# <u|A|u> ?

1. Jan 25, 2005

### trosten

How do u define this <u|A|u>? where A is a selfadjoint linear operator.

I have one book that defines is as ||A|u>||^2=<u|A|u>
(equation 2.6 http://www.theory.caltech.edu/people/preskill/ph229/notes/chap2.ps)

and since ||A|u>||^2 is the lenght of the vector A|u> squared that is equal to (<u|A)(A|u>).

I have another book (j.j sakurai) that defines it as (<u|)(A|u>)=(<u|A)(|u>)=<u|A|u> but this is the projection of A|u> on |u>.

It seems to me that the two definitions arent equal !? Any ideas?

2. Jan 25, 2005

### dextercioby

Of course,they're not equal,as they involve different "animals".

$$\langle \psi|\hat{A}|\psi\rangle$$

is the mean/avrerage of the observable A described by the selfadjoint operator $\hat{A}$ on the quantum state $|\psi \rangle$
,while the norm
$$|| \hat{A}|\psi\rangle ||^{2}$$

involves the matrix element of the SQUARE of the operator...

Daniel.

P.S.The operator is selfadjoint,that's why is the square...

Last edited: Jan 25, 2005
3. Jan 25, 2005

### trosten

I found the solution to the problem myself.

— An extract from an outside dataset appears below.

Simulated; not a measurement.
{"formula": "BaFe3(PO4)3", "space_group": "Imma", "property": "dielectric response", "method": {"name": "r²SCAN+U (U = 2.5 eV on Fe) finite displacements for the vibrations and the Born charges, by forces and Berry phases, and HSE06 perturbation theory for the electronic permittivity, at 0 K, in its magnetic order", "program": "dft", "known_error": "In our tests of this method on magnetic insulators in which HSE06 gave a value, most of them with a U, the electronic permittivity was typically 5% from the measured one (12 crystals, whose mean errors reached 10%), and the static one typically 7% (15, many measured at room temperature, whose mean errors reached 21%)."}, "notes": ["Perturbation theory here doesn't take r²SCAN with spin, so the electronic permittivity is HSE06's, on the same structure.", "The indices and the reflectance, at normal incidence, hold well below the gap and above the vibrations, and the polarisability is by Clausius and Mossotti's relation. A single permittivity is a mean over directions, and the single index and the reflectance follow from the mean electronic permittivity. The principal indices are listed lowest first, and the birefringence is their spread.", "Tensors have x along a and y in the plane of a and b, and a Born tensor is that of the atom at its site's listed position, with a row for each direction of the field. An element's sites are numbered in the structure's order.", "The listed frequencies are harmonic, at Γ and transverse, with each degenerate set given once. Stability away from Γ wasn't calculated.", "The remaining notes are on the crystal's structure and ground state.", "In our tests on oxides, the gap in r²SCAN with a U missed measured ones by 0.5 eV on average, and was about as often too wide as too narrow.", "r²SCAN+U can choose the wrong magnetic order, or give one to a crystal that really has none."], "caution": "Some of these results are doubtful; see the notes after them.", "values": {"static_permittivity": 9.58, "electronic_permittivity": 3.2, "ionic_permittivity": 6.38, "refractive_index": 1.79, "principal_refractive_indices": [1.763, 1.785, 1.821], "birefringence": 0.058, "reflectance_below_the_gap": 0.08, "electronic_polarisability_Å3_per_formula_unit": 24.0, "static_permittivity_tensor": [[9.74, 0, 0], [0, 9.94, 0], [0, 0, 9.06]], "electronic_permittivity_tensor": [[3.31, 0, 0], [0, 3.11, 0], [0, 0, 3.19]], "born_charges_e": [{"site": "Ba", "mean": 2.73, "tensor": [[2.86, 0, 0], [0, 2.38, 0], [0, 0, 2.95]]}, {"site": "Fe1", "mean": 4.16, "tensor": [[5.11, 0, 0], [0, 3.81, 0.39], [0, -0.19, 3.57]]}, {"site": "Fe2", "mean": 2.39, "tensor": [[1.92, 0, 0.03], [0, 2.47, 0], [0.04, 0, 2.79]]}, {"site": "P1", "mean": 3.76, "tensor": [[3.7, 0, 0], [0, 4.01, 0], [0, 0, 3.57]]}, {"site": "P2", "mean": 3.74, "tensor": [[3.89, 0, -0.01], [0, 3.51, 0], [0.77, 0, 3.83]]}, {"site": "O1", "mean": -1.96, "tensor": [[-1.17, 0, 0], [0, -3.03, 0.48], [0, 0.43, -1.68]]}, {"site": "O2", "mean": -1.92, "tensor": [[-2.32, 0, 0.49], [0, -1.64, 0], [0.45, 0, -1.78]]}, {"site": "O3", "mean": -2.0, "tensor": [[-2.67, 0.48, 0.85], [0.32, -1.68, -0.12], [1.05, -0.25, -1.65]]}, {"site": "O4", "mean": -1.79, "tensor": [[-1.41, 0.29, 0.09], [0.35, -1.51, -0.5], [0.02, -0.51, -2.45]]}], "infrared_active_frequencies_cm-1": [85, 86, 112, 127, 137, 155, 164, 167, 175, 182, 199, 223, 226, 229, 238, 239, 245, 256, 265, 275, 287, 288, 310, 366, 373, 398, 454, 472, 522, 533, 561, 572, 572, 590, 593, 614, 888, 897, 923, 955, 991, 1017, 1033, 1047, 1096, 1098], "permittivity_that_each_adds": [0.25, 0.49, 0.05, 0.04, 0.01, 0.03, 0.58, 0.07, 0.0, 0.56, 0.22, 0.06, 0.52, 0.02, 0.27, 0.44, 0.17, 0.0, 0.28, 0.32, 0.32, 0.0, 0.08, 0.12, 0.38, 0.04, 0.0, 0.0, 0.1, 0.06, 0.01, 0.0, 0.01, 0.12, 0.04, 0.01, 0.22, 0.06, 0.03, 0.0, 0.07, 0.07, 0.16, 0.0, 0.01, 0.09], "other_optical_frequencies_cm-1": [62, 85, 86, 87, 106, 125, 143, 144, 146, 168, 181, 188, 195, 212, 214, 219, 231, 235, 241, 243, 244, 258, 266, 268, 270, 285, 288, 289, 292, 317, 323, 382, 386, 412, 430, 446, 448, 456, 479, 483, 483, 518, 538, 553, 555, 572, 586, 593, 604, 622, 632, 878, 919, 921, 941, 955, 963, 998, 1014, 1014, 1072, 1075, 1084, 1088, 1092], "highest_polar_longitudinal_frequency_cm-1": 1172}, "structure": {"cell": {"a": 10.582, "b": 13.516, "c": 6.641}, "sites": [["Ba", "4e", 0, 0.25, 0.3913], ["Fe", "4a", 0, 0, 0], ["Fe", "8g", 0.25, 0.6319, 0.25], ["P", "4e", 0, 0.25, 0.8964], ["P", "8g", 0.25, 0.0716, 0.25], ["O", "8h", 0, 0.1563, 0.0269], ["O", "8i", 0.1174, 0.25, 0.7578], ["O", "16j", 0.1378, 0.0014, 0.7942], ["O", "16j", 0.2164, 0.1339, 0.4336]], "relaxed_in": "r²SCAN+U (U = 2.5 eV on Fe)", "starting_structure": "a calculated one from the Materials Project"}, "ground_state": {"method": "r²SCAN+U", "program": "dft", "energy_above_hull_meV_per_atom": 0, "magnetic_order": "ferrimagnetic", "kind_of_order_is_decided_in_this_method": false}, "notes_on_the_results": {"notes": ["Of the 6.38 that the ions add to the mean permittivity, 0.58 comes from the vibration at 164 cm⁻¹ (kinetic energy 87% Fe), 0.56 from that at 182 cm⁻¹ (51% Fe, 38% O and 10% P) and 0.52 from that at 226 cm⁻¹ (56% O, 32% Fe and 12% P). The lowest vibration that adds 0.1 or more is at 85 cm⁻¹ (40% Ba, 36% Fe and 18% O), and adds 0.25. The polar vibrations' mean frequency, weighted by what each adds and taken over inverse squares, is 178 cm⁻¹.", "The lowest optical vibration's kinetic energy is 86% Ba, and the highest one's 56% O and 43% P.", "Where the gap without exact exchange is narrow or closed, as it is here, HSE06's electronic permittivity can be far off.", "The structure's symmetry forbids piezoelectricity.", "For comparison, the crystal was relaxed again and calculated wholly in PBEsol, with a U of 3.5 eV on Fe. Its volume there is 0.6% smaller. Its gap on the k-mesh is then 0.74 eV. That gives a mean electronic permittivity of 3.90 and a static one of 11.0, with the lowest vibration at 63 cm⁻¹. That relaxation, and any run in PBEsol with phonons or Berry phases, count in this record's times, but not in its values.", "The remaining notes are on the crystal's structure and ground state.", "The magnetic order is undecided, since the lowest states are too close to rank with confidence.", "The gap depends on the order: in r²SCAN+U and on the same k-points, another state, with opposed spins and no net moment, has a gap that is 0.17 eV wider."]}, "run_times": {"this_property": ["r²SCAN+U finite-difference Γ-point phonons with their ground state (38 atoms, 32 k-points, spin-polarised): 30 min on 16 vCPUs (Intel Xeon).", "r²SCAN+U single point with Berry-phase polarisation, 35 runs (38 atoms, 5×5×5 k-mesh, spin-polarised): 35 s to 8.7 min each on 16 vCPUs, summing to 2.3 h.", "HSE06 single point (38 atoms, 12 k-points, spin-polarised): 15 min on 16 vCPUs (Intel Xeon).", "HSE06 DFPT permittivity and Born charges with their ground state (38 atoms, 12 k-points, further k-points of its own for the field's response, spin-polarised): 13 min on 32 vCPUs (Intel Xeon).", "PBEsol+U single point, 2 runs (38 atoms, 24 k-points, spin-polarised): 35 s each on 4 vCPUs (AMD EPYC).", "PBEsol+U single point, 2 runs (38 atoms, spin-polarised): 33 s (128 k-points) and 33 s (96 k-points) on 16 vCPUs (AMD EPYC).", "PBEsol+U search for the lowest filling of the orbitals (38 atoms, 16 k-points, spin-polarised, light settings): 2.4 min on 4 vCPUs (AMD EPYC).", "PBEsol+U relaxation (38 atoms, 45 k-points, spin-polarised, 5 steps): 28 s on 16 vCPUs (AMD EPYC).", "PBEsol+U single point with band energies, 2 runs (38 atoms, 96 k-points, spin-polarised): 40 s (bands at 23 k-points) and 61 s (bands at 55 k-points) on 16 vCPUs (AMD EPYC).", "PBEsol+U DFPT Γ-point phonons, permittivity and Born charges with their ground state (38 atoms, 45 k-points, 96-point k-mesh for the field's response in a reduced basis, spin-polarised): 71 min on 16 vCPUs (AMD EPYC).", "Together these used 76 vCPU-hours."]}}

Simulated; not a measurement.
{"formula": "Mn3B4", "space_group": "Immm", "property": "dilute substitutional solute", "of": {"solute": "Ir"}, "method": {"name": "r²SCAN supercell, relaxed in a fixed cell and corrected for its strain", "program": "dft", "known_error": "In pure non-magnetic metals, plain r²SCAN missed 22 measured heats of solution by 0.13 eV on average and up to 0.5, 32 changes of volume by 0.6 Å³ and up to 3.8, with transition metals' the worst, and 18 bindings with a vacancy by 0.07 eV and up to 0.2, and all three heats at saturation were 0.3 to 0.7 eV too high; no compound was checked; no magnet was checked in this functional."}, "notes": ["One atom of Ir took the place of one of Mn or B in a ferromagnetic supercell of 91 atoms that repeats every 9.9 Å, and the atoms were relaxed in the fixed cell. Each of four unlike sites was calculated.", "An element's sites are numbered in the order in which the structure lists them.", "The remaining notes are on the crystal's structure and ground state.", "r²SCAN can give a metal moments that are too large, or that the real one lacks, and can choose the wrong order."], "structure": {"cell": {"a": 2.943, "b": 3.004, "c": 12.876}, "sites": [["Mn", "2a", 0, 0, 0], ["Mn", "4j", 0.5, 0, 0.1874], ["B", "4i", 0, 0, 0.4334], ["B", "4j", 0.5, 0, 0.3585]], "relaxed_in": "r²SCAN", "starting_structure": "a calculated one from the Materials Project"}, "values": {"replaces": "Mn", "site": ["Mn", "4j", 0.5, 0, 0.1874], "heat_of_solution_from_its_element_eV": 0.02, "chemical_potential_of_the_replaced_atom_for_that_heat_from_its_element_eV": -0.86, "heat_of_solution_at_saturation_eV": 0.46, "change_of_volume_Å3_per_solute_atom": 5.1, "solute_moment_μB": 0.3}, "ground_state": {"method": "r²SCAN", "program": "dft", "energy_above_hull_meV_per_atom": 20, "magnetic_order": "ferromagnetic"}, "notes_on_the_results": {"notes": ["Its heat of solution on Mn2 is 0.02 eV, counted from fcc Ir (space group Fm-3m). That is for the growth of the host that favours the solute most, with a chemical potential, counted from the element at 0 K, of −0.86 eV for Mn, in equilibrium with solid MnB₄ from the Materials Project and solid MnB from the Materials Project. The heat would be 1.32 eV on Mn1, 4.57 eV on B1 and 4.77 eV on B2, in the growth that favours each. At saturation the heat on Mn2 is 0.46 eV, with chemical potentials, counted from the elements at 0 K, of −0.44 eV for Ir and −0.86 eV for Mn, in equilibrium with solid MnB from the Materials Project and solid IrB (structure by analogy). That heat depends on how stable solid IrB really is, for which only a predicted structure was used. The higher the heat at saturation, the less dissolves.", "With the Ir on Mn2, relaxing moves the nearest atoms: 7 B by 0.05 Å outwards on average. The Ir stays on the site, and as nearest neighbours has 7 B at 2.21 to 2.24 Å. By the cell's stress and the host's bulk modulus, each atom of Ir would swell the crystal by 5.1 Å³, or 63% of a mean atom's volume. For the fixed cell's strain, 0.02 eV has been taken off its energy there. For a large misfit, larger cells changed the heats by up to 0.2 eV in our three tests, and may change them by more. The Ir has a moment of 0.35 μB, along the host's. It changes the crystal's net moment by −1.20 μB.", "On Mn1 the Ir would change the volume by +4.2 Å³, has a moment of 0.23 μB along the host's, and has 12 B at 2.31 to 2.41 Å. On B1 it would change the volume by +17.4 Å³, has next to no moment, and has 3 B at 1.95 to 1.99 Å. On B2 it would change the volume by +16.3 Å³, has next to no moment, and has 2 B at 1.96 Å and 1 Mn at 2.35 Å.", "No site between the atoms was calculated. Each cell was relaxed again after the Ir had been pushed 0.3 Å off its place, so that no symmetry could hold it. That gained no more than 0.02 eV. A lower form may still have been missed. Zero-point motion and the entropy of vibrations are left out."]}, "run_times": {"this_property": ["Choice of a supercell: 2 s on 16 vCPUs (AMD EPYC).", "r²SCAN single point (7 atoms, 2,496 k-points, spin-polarised): 42 s on 16 vCPUs (AMD EPYC).", "r²SCAN single point, 14 runs (spin-polarised): from 35 s (7 atoms, 2,496 k-points) to 7.8 min (91 atoms, 192 k-points) on 16 vCPUs (AMD EPYC), summing to 35 min.", "r²SCAN relaxation in a fixed cell, 12 runs (91 atoms, 3×3×3 k-mesh, spin-polarised): from 45 s (4 steps) to 3.5 min (5 steps) on 16 vCPUs (AMD EPYC), summing to 27 min.", "Together these used 17 vCPU-hours.", "Its runs, timed or not, include those on the perfect crystal, but not any shared ones behind its elements' energies and its competing phases."]}}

If the operator is A=|n><n| then ofcourse AA = (|n><n|)(|n><n|) = |n><n|n><n| = |n><n| = A
Ofcourse repeated projections shouldnt change anything! silly me.

4. Jan 25, 2005

### dextercioby

OKay,u should have told right from the beginning that u're interested in true and IDEMPOTENT ortogonal projectors...

Daniel.

5. Jan 25, 2005

### trosten

haha yeah didnt think about that